After more than three months away, East Bank Club members recently returned to new and improved space. Shortly before Illinois’ shelter-in-place order began, James McHugh Construction Co. had completed an 8,000-square-foot expansion at the East Bank Club at 500 N. Kingsbury Street in Chicago’s River North neighborhood.
The work included the addition of a 70-bike cycling studio and a members-only coworking space on a newly constructed mezzanine level. The $6.9 million project also included the transformation of existing space under the mezzanine into a new free weight room, updates to the club’s cardio room and the construction of a new floating staircase leading to the mezzanine.
According to Nathan Aydelott, director of marketing for the East Bank Club, the additional space is particularly beneficial during times of social distancing.

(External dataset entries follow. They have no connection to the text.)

{"compound": "AuAg2Sn", "space_group": "P4/mmm, no. 123", "system": "neutral antisite gold on the silver sublattice, 32-atom cell, from the pure elements", "method": "DFT (r2SCAN)", "formation energy [eV]": 0.0}
{"compound": "ScNi4Cu", "space_group": "F-43m", "system": "neutral Cu vacancy, 24-atom cell, from the pure elements", "method": "DFT (LDA)", "remark": "doubtful: it includes the strain energy of another functional's geometry", "formation energy [eV]": 1.9}
{"compound": "HfRuPtSi2", "space_group": "I-4m2, no. 119", "method": "WC", "density of states within about 0.2 eV of the Fermi level [states/eV per atom]": 0.364}
{"compound": "Zr5Pb3P", "space_group": "P6_3/mcm, no. 193", "system": "neutral zirconium vacancy defect (17-fold site), 36-atom cell", "method": "HSEsol", "density of states within about 0.4 eV of the Fermi level [states/eV per atom]": 0.466}
{"compound": "LaPtAuSi2 (100)", "space_group": "P4/nmm, no. 129", "system": "6.5 Å film", "method": "DFT (r2SCAN)", "theoretical band gap [eV]": 0.0}
{"compound": "cubic CdS", "space_group": "F-43m, no. 216", "method": "PBEsol0", "longitudinal speed of sound in a polycrystal [km/s]": 4.340, "transverse speed of sound in a polycrystal [km/s]": 1.970, "elastic Debye temperature [K]": 227.2, "experimental value": "CdS (P63mc): longitudinal speed of sound 4.5 km/s (300 K), Debye temperature 219 K; CdS (hexagonal, point group 6mm, P63mc): transverse speed of sound 1800 m/s (single crystal, shear mode)"}
{"compound": "Ag2GaS3", "space_group": "Cc, no. 9", "system": "substitutional arsenic on the sulfur site (site 3 of 3), 1 in 24", "method": "TM", "density of states within about 0.4 eV of the Fermi level [states/eV per atom]": 0.536}
{"compound": "CrIr5 (010)", "space_group": "Cmmm, no. 65", "system": "11.4 Å film", "method": "DFT (PBEsol)", "surface energy [J/m²]": 3.1}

DFT results

Li3AgCl4 (Pm-3m) by MACE-MPA-0+D3(BJ) (machine-learned potential) -> mixing enthalpy with respect to Fm-3m LiCl and Fm-3m AgCl 38.78 meV/atom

Simulation summary

An O atom (neighbours Ga at 1.84 Å (which has 4 O), Ga at 1.88 Å (4 O), Zn at 1.99 Å (4 O); 2.56 Å from the defect) at an O vacancy holding one H (charge +1; as H on metal; the missing O was bonded to 1 In, 1 Ga and 1 Zn; nearest metals Zn at 1.9 Å, In at 2.1 Å, Ga at 2.7 Å, Zn at 3.4 Å and Zn at 3.4 Å) in low-density non-crystalline InGaZnO4 (mass density 5.53 g/cm³) was studied in r2SCAN (remark: such values missed their lab check; a learned potential made the glass; includes a lasting rearrangement of the glass), where its C_Q(¹⁷O) equals 5.31 MHz and its EFG tensor asymmetry equals 0.10.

The 3,500-square-foot Showtime @ East Bank Club cycle studio currently houses less than its 70-bike maximum capacity to provide for proper physical distancing, and the 7,000-square-foot free weight room allows for ample space around a reduced amount of gym equipment. The new HQ @ East Bank Club coworking space is currently closed, but will reopen as part of the club’s phased reopening process.
“East Bank Club has been at the forefront of Chicago’s fitness scene since it opened, so it’s no surprise this project has tapped into one of the biggest trends within the fitness industry—the expansion of studios within a club model to give members that boutique experience,” said Michael Meagher, president of Chicago-based McHugh Construction. “Upon reopening, the modern coworking space will bring private meeting areas and socializing places for networking and community-building. The high-tech cycling studio creates the perfect environment for members to immerse themselves in an intense workout while getting motivation from the performance metrics on the video screen as well as from fellow cyclists.”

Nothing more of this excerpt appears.